By Chris Thomas and Kashish Tandon
BENGALURU (Reuters) -Indian billionaire Gautam Adani’s Ambuja Cements said it would buy a near 83% stake in smaller rival Sanghi Industries for up to $295 million, his group’s first major purchase since turmoil sparked by a U.S. short seller’s report.
Adani Group’s fortunes rose in recent years after it made a series of acquisitions and expanded in sectors ranging from airports to ports to cement.
But Hindenburg Research’s report in January alleging wrongdoing at Adani Group battered its shares and sparked investigations, even though the conglomerate called the report baseless.
Adani Group-controlled Ambuja said on Thursday it would buy a 56.74% stake in Sanghi for 16.74 billion rupees ($202.46 million), and then launch an open offer for a further 26% stake at 114.22 rupees per share. That price is at a 13.8% premium to Sanghi’s closing price on Wednesday.
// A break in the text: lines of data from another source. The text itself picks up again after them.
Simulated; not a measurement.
{"formula": "Mn2Pd9Au", "space_group": "P4/mmm", "property": "electric field gradients and quadrupole couplings", "method": {"name": "r²SCAN", "program": "our DFT code", "known_error": "In our tests on 74 crystals, none a known magnet or with a U, 83 quadrupole couplings lay typically 10% from the measured ones, but small ones can be far off, and in four salts with nearly degenerate d orbitals Fe's Mössbauer splittings were mostly 1.6 to 3 times too large."}, "notes": ["The gradients are for atoms at rest. Vzz is the tensor's principal value of largest size. A coupling is the size of eQVzz/h, for the isotope's tabulated quadrupole moment Q (Stone, IAEA, INDC(NDS)-0833, 2021). A site's number counts its element's sites in the structure's order. The gradients are calculated with harder PAW data than usual, which can change the gradients at elements other than Au by about a tenth.", "Spin–orbit coupling is left out, which can move the gradients at and beside Au. In our tests it moved some heavy elements' by next to nothing, and Bi's in Bi₂Se₃ by over half.", "The gradients are those of the magnetic state, whose order, uneven filling of the orbitals or slight distortion can give a site a gradient or an asymmetry that the structure's symmetry forbids. Where it makes a site's atoms differ, the largest is given. An NQR line leaves out the hyperfine field of that order, which would split it.", "The remaining notes are on the crystal's structure and ground state.", "r²SCAN can give a metal moments that are too large, or that the real one lacks, and can choose the wrong order."], "caution": "Some of these results are doubtful; see the notes after them.", "structure": {"cell": {"a": 3.918, "c": 11.801}, "sites": [["Mn", "2g", 0, 0, 0.335], ["Pd", "1c", 0.5, 0.5, 0], ["Pd", "2e", 0, 0.5, 0.5], ["Pd", "2h", 0.5, 0.5, 0.3363], ["Pd", "4i", 0, 0.5, 0.1722], ["Au", "1a", 0, 0, 0]], "relaxed_in": "r²SCAN", "starting_structure": "a calculated one from the Alexandria database"}, "values": {"sites": {"Mn": {"Vzz_1e21_V_per_m2": -0.3, "asymmetry": 0.0, "isotope": "55Mn", "quadrupole_coupling_size_MHz": 2.36, "highest_NQR_line_MHz": 0.708}, "Pd1": {"Vzz_1e21_V_per_m2": 2.52, "asymmetry": 0.0, "isotope": "105Pd", "quadrupole_coupling_size_MHz": 40.2, "highest_NQR_line_MHz": 12.1}, "Pd2": {"Vzz_1e21_V_per_m2": -2.72, "asymmetry": 0.35, "isotope": "105Pd", "quadrupole_coupling_size_MHz": 43.5, "highest_NQR_line_MHz": 12.7}, "Pd3": {"Vzz_1e21_V_per_m2": -2.21, "asymmetry": 0.0, "isotope": "105Pd", "quadrupole_coupling_size_MHz": 35.3, "highest_NQR_line_MHz": 10.6}, "Pd4": {"Vzz_1e21_V_per_m2": -0.22, "asymmetry": 0.03, "isotope": "105Pd", "quadrupole_coupling_size_MHz": 3.45, "highest_NQR_line_MHz": 1.04}}}, "ground_state": {"method": "r²SCAN", "program": "our DFT code", "energy_above_hull_meV_per_atom": 5, "magnetic_order": "antiferromagnetic"}, "notes_on_the_results": {"notes": ["By Löwdin's projections, Au's d orbitals hold 9.71 electrons, and dxy + dx²−y² − (dxz + dyz)/2 − dz² is 0.00, with z along the axis of Vzz. These counts move charge from anions to cations, so they compare only between sites with like neighbours, and to about 0.03 electron. A positive imbalance makes Vzz more positive, but uneven p orbitals, which aren't counted, often outweigh it.", "The gradient at Pd1, Pd2, Pd3 and Pd4 is what is left of large parts that cancel. In our repeats of gradients over 0.3 × 10²¹ V/m² that passed our other checks, our DFT code's and VASP's sizes differed by over a quarter at 3 of 36 sites of Pd and 12 of 55 of Pt.", "At Mn, Pd1, Pd2, Pd3 and Pd4, a coarser mesh of k-points may change the gradient by up to a quarter, or by 0.04 × 10²¹ V/m² where it is small."]}, "run_times": {"this_property": ["Our DFT code, r²SCAN single point with electric field gradients, 2 runs (24 atoms, spin-polarised, 800 eV cutoff): 4.2 min (324 k-points) and 9.0 min (512 k-points) on 16 vCPUs (AMD EPYC).", "Our DFT code, r²SCAN single point (24 atoms, 324 k-points, spin-polarised): 86 s on 16 vCPUs (AMD EPYC).", "Together these used 3.9 vCPU-hours."]}}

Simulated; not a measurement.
{"formula": "ScCu2Zn4", "space_group": "I4/mmm", "property": "relaxed structure and formation energy", "method": {"name": "r²SCAN", "program": "dft", "known_error": "On alloys and other crystals with few anions or none in our tests, it missed measured formation enthalpies by 0.05 eV per atom and volumes by 1.5% on average. Its competing phases and elements may have used any of our builds. Put on one zero, their energies agreed within 0.13 meV per atom in nine of ten, but about one magnetic run in fifty ended in another state."}, "notes": ["A learned potential took the relaxation's first steps, and DFT finished it. No distortion of lower symmetry was looked for, except any that an order of spins or orbitals brings, so the crystal may be unstable against one.", "The hull is built from a list of measured and predicted phases of these elements, in the same method. Most of those were relaxed by a learned potential and then loosely by DFT, which in a few left the potential's cell as it was.", "In our tests the cohesive energies of 22 transition metals missed by 0.4 eV per atom on average, and a compound carries its elements' errors in proportion.", "The states at the Fermi level are averaged over about 0.1 eV.", "The formation energy is relative to hcp Sc (ferromagnetic in r²SCAN, unlike the real metal; the moments lower that metal by about 40 meV per Sc atom), fcc Cu and hcp Zn.", "Our list of phases has no other structure of this formula, so none was compared."], "structure": {"cell": {"a": 6.366, "c": 4.909}, "sites": [["Sc", "2a", 0, 0, 0], ["Cu", "4d", 0, 0.5, 0.25], ["Zn", "8h", 0.305, 0.305, 0]], "relaxed_in": "r²SCAN", "before_relaxation": {"source": "a calculated one from the Alexandria database", "space_group": "I4/mmm", "cell": {"a": 6.485, "c": 4.93}, "sites": [["Sc", "2a", 0, 0, 0], ["Cu", "4d", 0, 0.5, 0.25], ["Zn", "8h", 0.3047, 0.3047, 0]]}}, "values": {"formation_energy_eV_per_atom": -0.242, "energy_above_hull_meV_per_atom": 17, "cohesive_energy_eV_per_atom": 2.77, "band_gap_eV": 0.0, "states_at_fermi_level_per_eV_per_atom": 0.32, "unenhanced_sommerfeld_coefficient_mJ_per_K2_per_mol_of_atoms": 0.75, "density_g_per_cm3": 7.24, "volume_Å3_per_atom": 14.21, "magnetic_order": "none", "dimensions_of_bonding": 3, "is_polar": false, "nearest_neighbours_Å": {"Cu–Cu": 2.45, "Zn–Zn": 2.48, "Sc–Zn": 2.75}, "neighbours": {"Sc": "12 Zn (4 at 2.75 and 8 at 3.02 Å)", "Cu": "2 Cu at 2.45 Å and 8 Zn at 2.61 Å", "Zn": "4 Zn (2 at 2.48 and 2 at 2.65 Å), 4 Cu at 2.61 Å and 3 Sc (1 at 2.75 and 2 at 3.02 Å)"}, "shortest_distances_of_other_pairs_Å": {"Sc–Cu": 3.41}, "lowest_mixture_of_other_formulas": [{"formula": "Sc6Cu7Zn16", "space_group": "Fm-3m", "share_of_atoms": 0.482, "formation_energy_eV_per_atom": -0.318, "structure_is_by_analogy": true}, {"formula": "ScCu4Zn8", "space_group": "I4/mmm", "share_of_atoms": 0.481, "formation_energy_eV_per_atom": -0.201, "structure_is_from": "Alexandria"}, {"formula": "Sc2Cu7Zn3", "space_group": "Cm", "share_of_atoms": 0.036, "formation_energy_eV_per_atom": -0.251, "structure_is_from": "our own calculations"}], "energy_above_that_mixture_meV_per_atom": 17}, "notes_on_the_results": {"notes": ["The relaxed crystal is itself among the listed phases, one from Alexandria.", "No lower state came from starting with parallel or opposed spins."]}, "run_times": {"relaxation_and_ground_state": ["The learned potential PET-MAD, first guess at the structure, which DFT may not use (7 atoms): 13 s on 4 vCPUs (AMD EPYC).", "r²SCAN single point, 10 runs: from 7 s (7 atoms, 7×7×7 k-mesh, light settings) to 32 s (14 atoms, 160 k-points, spin-polarised, light settings) on 4 vCPUs (AMD EPYC), summing to 2.0 min.", "r²SCAN single point (14 atoms, 180 k-points, spin-polarised, light settings): 14 s on 16 vCPUs (AMD EPYC).", "r²SCAN relaxation (7 atoms, 360 k-points, 6 steps): 14 s on 4 vCPUs (AMD EPYC).", "r²SCAN single point with band energies (7 atoms, 8×8×8 k-mesh, bands at 195 k-points): 18 s on 4 vCPUs (AMD EPYC).", "Together these used 15 vCPU-minutes."]}}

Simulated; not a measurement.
{"formula": "TiMoB", "space_group": "Cmcm", "property": "optical response and colour of a metal", "method": {"name": "r²SCAN", "program": "dft", "known_error": "In our tests on 21 metals, its reflectance near 633 nm missed the measured one by 4 percentage points in the median, but by 19 to 28 in copper, TiN and AuAl₂, and in an earlier test by 38 in VN."}, "notes": ["The spectrum is that of independent particles, without local fields or spin–orbit coupling. The free electrons' damping isn't calculated, but taken as 0.1 eV. The transitions between bands are smeared by 0.1 eV, and their lifetimes, which would smooth peaks and dips, are left out.", "A reflectance is a flat surface's at normal incidence, and the colour is that of its mirror reflection in daylight. They and ε are means over polarisations. The film is free-standing and has that mean ε, and the sunlight is AM1.5G. The sphere is far smaller than the wavelength, and a value for a range is a mean over photon energy. The dip is the lowest clear local minimum from 390 to 750 nm, and its place is only rough.", "The lowest plasmon is taken as the first energy at which ε₁ rises through zero with an ε₂ under 2, or under 5 if that zero is sharp. The strongest peak of energy loss can lie far higher. Over 8 eV ε₁ often grazes zero, so the plasmon can be many eV wide, and another zero could have counted. Its energy hasn't been tested against measurement."], "structure": {"cell": {"a": 3.202, "b": 14.773, "c": 3.083}, "sites": [["Ti", "4c", 0, 0.086, 0.25], ["Mo", "4c", 0, 0.2991, 0.25], ["B", "4c", 0, 0.4681, 0.25]], "relaxed_in": "r²SCAN", "starting_structure": "a calculated one from the Alexandria database"}, "values": {"unscreened_plasma_energy_of_free_electrons_eV": 5.08, "least_unscreened_plasma_energy_over_polarisations_eV": 3.14, "polarisation_of_plasmon_and_onset": "along c", "lowest_plasmon_eV": 10.12, "interband_onset_eV": null, "reflectance_percent": {"450 nm": 53, "550 nm": 55, "633 nm": 57, "650 nm": 58}, "permittivity_at_633_nm": {"ε1": 2.3, "ε2": 28}, "dip_in_reflectance": {"wavelength_nm": 390, "reflectance_percent": 49}, "interband_ε2": {"0.5 eV": 31, "0.75 eV": 32, "1 eV": 27, "1.25 eV": 31, "1.5 eV": 31, "2 eV": 26, "3 eV": 19, "5 eV": 15}, "colour_CIELAB": {"L*": 79, "a*": 0, "b*": 2, "C*": 2}, "sunlight_absorbed_by_an_opaque_piece_percent": 41, "daylight_through_a_10_nm_film_percent": 17, "width_of_hyperbolic_range_eV": 0.0, "absorption_of_a_small_sphere_in_water_um2_per_um3": {"400 to 700 nm": 11, "700 to 1350 nm": 4.1}, "mean_interband_ε2_from_800_to_2500_nm": 30}, "ground_state": {"method": "r²SCAN", "program": "dft", "energy_above_hull_meV_per_atom": 3, "magnetic_order": "none"}, "notes_on_the_results": {"notes": ["The free electrons' plasma energy is 5.08 eV (5.4 along a, 3.1 along b and 6.2 along c). The plasmon is given for light polarised along c, where the crystal conducts best. That polarisation's ε₁ first rises through zero at 1.40 eV, but with an ε₂ of 26 that is too damped to count as a plasmon. The lowest zero that is sharp, or has little loss, is the plasmon at 10.12 eV.", "For light polarised along c, the ε₂ of the transitions between bands is already over 1 at 0.3 eV, the lowest energy that is looked at, so no onset is given. A clear window, in which it stays under 1 just above the plasmon, is looked for only where the plasmon lies under 5 eV.", "At 633 nm, depending on the polarisation, it reflects 56% along a, 61% along b and 55% along c, a contrast of 7 points by the unrounded values.", "The absorption of a small sphere of it in water has no strong, clear peak between 0.5 and 5 eV, but rises to 35 μm² per μm³ by 5 eV. The sphere's plasmon needs ε₁ near −3.5 and a small ε₂.", "From 0.47 eV to 1.40 eV, ε₁ is negative for one polarisation and positive for another, and that is the widest of several such stretches. But to count as hyperbolic it has to be larger in size than ε₂ in both, and no such range is 0.05 eV wide. Within that stretch it comes nearest at 0.68 eV, where ε is −38 + 35i along a, 23 + 40i along b and −40 + 41i along c."]}, "run_times": {"this_property": ["r²SCAN single point with independent-particle optics (6 atoms, 800 k-points, 45 empty bands, k·p interpolation between the k-points): 8.3 min on 4 vCPUs (AMD EPYC)."]}}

Reuters reported Adani Group’s closure of the Sanghi deal late on Tuesday.
Adani Group entered the cement sector last year with a $10.5 billion deal to buy India’s Ambuja and ACC from Swiss giant Holcim.
Sanghi has one plant with a capacity of 6.1 million metric tons per annum (MTPA), and will add to more than a dozen plants operated by Adani Group, which has total annual cement production of 67.5 MTPA.
Adani Group’s combined cement capacity is forecast at 101 MTPA by 2025, well behind Indian market leader UltraTech’s capacity of about 138 MTPA.
The Sanghi deal will help Adani Group reach its goal of 140 MTPA of cement manufacturing capacity ahead of its 2028 target, the company said.
Sanghi’s shares, which rallied over the last few days on media reports a deal was brewing, were up nearly 5% at 105.40 rupees. Ambuja’s shares were up 3%.
The deal comes amid booming cement demand as the Indian government has increased infrastructure projects, as well as strong residential home sales. The cement sector grew 9.4% in June.
The Hindenburg report had sparked a confidence crisis and raised concerns about high debt levels at Adani Group. But investors such as Australia-listed investment firm GQG Partners plowed funds into the conglomerate as it repaid debt.